ECB Critiques Bitcoin: Expensive, Slow, and Inconvenient for Transactions
The European Central Bank (ECB) has once again spotlighted Bitcoin in its latest publication, underscoring the cryptocurrency's inefficiencies as a payment solution. The report highlights that the only fuel for the speculative bubble in the market is the influx of new capital, casting a critical eye on Bitcoin's role and impact.
Bitcoin has struggled to fulfill its promise of becoming a global, decentralized digital currency. Instead, it has become ensnared in manipulations and frauds. The ECB's analysis comes in the wake of the U.S. Securities and Exchange Commission's (SEC) approval of spot Bitcoin Exchange-Traded Funds (ETFs) on January 10, 2024. Despite this regulatory nod, which saw over $5 billion in net capital inflow into the sector, according to SoSo Value, the ECB argues that Bitcoin remains a poor choice for transactions, citing its high costs, slow processing times, and general inconvenience.

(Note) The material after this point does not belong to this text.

Estimates from a network trained on simulations for known or invented materials.

[ML-r2SCAN and HSE06] Dy2MoO6 (P2/c): electronic permittivity = 4.51
[ML-r2SCAN and r2SCAN+rVV10] orthorhombic BiInMg6Y2S12 (No. 39): electronic permittivity = 6.16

The ECB's experts express skepticism towards the claims that the SEC's decision signifies the safety of Bitcoin investments and the preceding growth as evidence of triumph. They disagree with both assertions, pointing out the realization of all risks mentioned in their November 2022 report. Since that last publication, Bitcoin's price has surged almost 200% from $16,500 to $51,780, as per TradingView data.

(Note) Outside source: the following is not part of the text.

Predictions of a model fitted to DFT for materials that may not exist (not simulated directly)

Within ML-r2SCAN+rVV10, bilayer ZnTeSe$_{3}$ (remark: this method failed a lab check) is found to have a work of separation of 0.322 J/m². The (010) face of NaZnAl$_{2}$N$_{3}$ in Pnnm, orthorhombic (from the bulk band edges) was studied in ML-r2SCAN, where its ionization potential equals 3.42 eV. Ba$_{0.7}$Ca$_{0.3}$O glass was studied in ML-r2SCAN (remark: a learned potential made the glass), where its static dielectric constant equals 17.0. Na$_{2}$TiTeSe$_{2}$ in C2/m, monoclinic was studied in ML-r2SCAN, where its hole mass equals 0.58 m_e.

Key criticisms from the ECB include Bitcoin's negligible use for payments outside the darknet due to its costly and slow transactions. Moreover, the asset is deemed unsuitable for investments, lacking financial flows, dividends, or productive use, and offering no social benefits. The report also touches on the environmental impact of Bitcoin mining, despite a reported increase in the use of "green" energy within the sector.
The 2023 market rally is attributed to inflated expectations of a Federal Reserve rate cut, which did not occur, and the approval of spot Bitcoin ETFs, seen as the only effective "fuel" in the speculative bubble. The ECB questions the sustainability of such ETFs, challenging the rationale behind paying a beneficiary commission over direct Bitcoin purchases or custodial services.

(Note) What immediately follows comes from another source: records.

# Surrogate-model predictions for materials that may not exist (not calculations)

We ran ML-r2SCAN+rVV10 on melt-quenched amorphous HfO2-P2O5 (molar ratio 83:17) (remark: a learned potential made the glass) and found that its dens. is 7.0 g/cm3.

# Predictions of a model fitted to DFT for real and hypothetical materials

Bi₃ScO₆ (space group P2₁/c, #14) by ML-r2SCAN meta-GGA → effective mass of holes 1.72 m₀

# A fitted model's guesses for possibly hypothetical materials

At the ML-r²SCAN level, InZn$_3$AgS$_5$ [P1] shows an elastic constant (C44) of 23.3 GPa.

Within ML-r2SCAN, Al2CdO4 (I-4) is found to have a r2SCAN-BTE orientationally averaged lattice thermal conductivity at 300 K in the isotopically pure limit of 8.3 W m⁻¹ K⁻¹.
Neural-network predictions for materials that may not exist:

We ran ML-r2SCAN+rVV10 on monolayer InSe on Mo(110) and found that its unrelaxed work of separation is 4.13 J/m².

The report outlines three main reasons for Bitcoin's perceived instability: regulatory gaps, increased demand among criminals, and market manipulation in an unsupervised market. The ECB stresses that Bitcoin's current price level does not reflect its stability, lacking fundamental economic data or fair value for effective forecasting.
In conclusion, the ECB views the current market growth not as a reflection of Bitcoin's structural advantages but rather the effectiveness of the cryptocurrency lobby. This critical perspective sheds light on the broader challenges facing Bitcoin and the cryptocurrency market, emphasizing the need for caution and regulation to navigate its speculative and operational risks.